The government intends to proceed with its timetable for new GCSEs and A levels to be introduced from 1 September 2015, a year after the new national curriculum is taught in maintained schools.  Ofqual, the examination regulator, described the timetable as “challenging”.  The NUT argued (rather dramatically) that it “could lead to a collapse of the system”.  Malcolm Trobe, deputy general secretary of the Association of School and College Leaders (ASCL), called for the introduction of the GCSEs to be delayed to September 2016, with the new A levels postponed for first teaching in 2018.

The government plans to introduce a new grading structure for the reformed GCSEs in English Language, English Literature, Mathematics, History, Geography, Computer Sciences and other Sciences from September 2015. News grades for the other subjects will follopw a year later.  Exam boards are hoping that the changes will include a new A** grade for the exceptionally bright or pupils having the opportunity of gaining an A* with merit.  Michael Gove, the Secretary of State for Education, is clear that the bar for the C grade should be raised.
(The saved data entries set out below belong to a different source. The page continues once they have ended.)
Computed values

Crystal & Symmetry & System & Method & Remark & Result \\
\hline
Ca2CuFeO3Se & P4/nmm & - & GGA-PBEsol & - & magnetization M 0.52 μB/atom \\
Au2CuGa2 & Fmm2 & - & PET-OMat-S (machine-learned potential) & - & V/N 16.6 A^3/atom \\
ordered ScOCl$_{0.5}$Br$_{0.5}$ & Pmm2, orthorhombic & 2D sheet, 3-layer stack & N12 & doubtful & electron affinity χ 4.75 eV \\
rhodium zinc antimonide (Rh$_{4}$Zn$_{3}$Sb) & I4/mmm, tetragonal & (100) face, 6.5 Å slab & HSE06 hybrid DFT & - & workfunction 4.61 eV \\
Hf4Ni4Bi3Sb & Fmm2 & - & N12 & doubtful: the average over energy may be far from the value at the Fermi level itself, and can even change the other way & density of states N(E) averaged over approximately E$_{F}$ ± 0.4 eV 0.609 states/eV per atom \\
Bi$_{4}$Sb$_{2}$Se$_{4}$S$_{2}$Te$_{3}$ & P$\bar{1}$, triclinic & - & r2SCAN+D3(BJ) & - & orientationally averaged effective hole mass (harmonic average) 0.547 m₀; energy relative to the composition-weighted average of Bi$_{6}$Se$_{4}$S$_{2}$Te$_{3}$ and Sb$_{6}$Se$_{4}$S$_{2}$Te$_{3}$ in their P$\bar{1}$ forms -2.877 meV/atom \\
Mn2CoGe & F-43m & - & r2SCAN meta-GGA & - & V/N 13.2 A^3/atom \\
Mg$_{4}$Au$_{2}$Zn intermetallic & R$\bar{3}$m, rhombohedral & - & GGA-PBEsol & - & density of states N(E) averaged over approximately E$_{F}$ ± 0.4 eV 0.285 states/eV per atom \\
SbSeO & C2, monoclinic & 2D sheet, 3-layer stack & r2SCAN+D3(BJ) & - & CBM effective mass 0.68 m₀ \\
SrBa$_{5}$SO$_{5}$ & Cm, monoclinic & - & HSE06 hybrid DFT & - & V/N 22.5 A^3/atom \\
silver gallium oxide (AgGaO$_{2}$) & Pna2$_{1}$, orthorhombic & (010) face, 14.2 Å slab & EV93 & - & ionization potential 5.33 eV \\
Hf3ZrC3N & Cm & P substituting for N (next to 3 Hf and 3 Zr), 1 in 6 & GGA-PBEsol & doubtful: it relaxed to a cell whose proportions differ from the given one's by over 8% & density of states N(E) averaged over approximately E$_{F}$ ± 0.4 eV 0.172 states/eV per atom \\
TiSi$_{2}$NbC$_{4}$ & P3m1, trigonal & - & SOGGA & - & density of states N(E) averaged over approximately E$_{F}$ ± 0.4 eV 0.270 states/eV per atom \\
Sc$_{6}$CN$_{2}$ & - & (100) thin film, around 14 Å in thickness, indices relative to the ordered structure's axes, outermost Sc exchanged for Al & r2SCAN meta-GGA & - & workfunction 4.09 eV \\
ordered Mg$_{0.25}$Cd$_{0.5}$Zn$_{0.25}$O & P2/m, monoclinic & neutral Cd on the Zn site ($\mathrm{Cd_{Zn}}$), vs. pure elements, 32 atoms/cell & r2SCAN meta-GGA & - & formation energy E$_{f}$ 0.79 eV \\
LaMgPd$_{4}$Sc$_{2}$ & R$\bar{3}$m, #166 & - & HSE03 & - & theoretical energy band gap 0.00 eV \\
CsIF & I4/mmm, tetragonal & - & PBEsol+D3 & - & θ$_{D}$ from elastic constants 120.4 K \\
Al5GaP5As & P1 & - & r2SCAN meta-GGA & - & CBM effective mass 0.32 m₀ \\
iron niobium oxide (Fe$_{2}$Nb$_{2}$O$_{7}$) & C2/m, monoclinic & (010) face, 8.1 Å slab & HSE06 hybrid DFT & doubtful: this k-mesh is coarse for a metal & electron affinity χ 3.29 eV \\
gallium tantalum oxide (GaTaO$_{4}$) & C2/m, monoclinic & (110) face, 7.2 Å slab & HSE06 hybrid DFT & - & average distance from each atom to its closest neighbor 1.858 Å; slab thickness between the outermost nuclei 6.046 Å; minimum distance between any two atoms 1.776 Å \\
Cs4ZnAs2 & R-3m & (11-20) surface, 6.2 Å film & GGA-PBEsol & - & electron affinity χ 1.16 eV \\
silver tin selenide (Ag$_{2}$SnSe$_{3}$) & Fdd2, orthorhombic & neutral Ag-site vacancy ($\mathrm{V_{Ag}}$) (site 2 of 3), vs. pure elements, 24 atoms/cell & GGA-PBEsol & - & formation energy E$_{f}$ 0.59 eV \\
Zr5TaAsN5 & Cm & close pair & DFT-LDA & doubtful: it includes the strain energy of another functional's geometry & pair association energy (negative favors association) -1.226 eV \\
MgZr$_{2}$Pt intermetallic & P4mm, tetragonal & neutral Zr-site vacancy ($\mathrm{V_{Zr}}$) (13-fold site), supercell size: 32 atoms & r2SCAN meta-GGA & - & mean radial shift ⟨Δr⟩ of the defect's first neighbours (negative if inward) -0.021 Å; maximum atomic displacement in the host lattice 0.391 Å \\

Gove also wants (despite opposition) to abandon the two-tier system of examinations in some subjects like Mathematics and to introduce only external assessments.  However, he has abandoned plans to franchise English, Mathematics and the Science to single exam boards, despite 82% of respondents (during the consultation) being in favour, stating that that was “a bridge too far”.   In the meantime, Gove has decided to scrap plans to introduce the English Baccalaureate Certificate (EBC).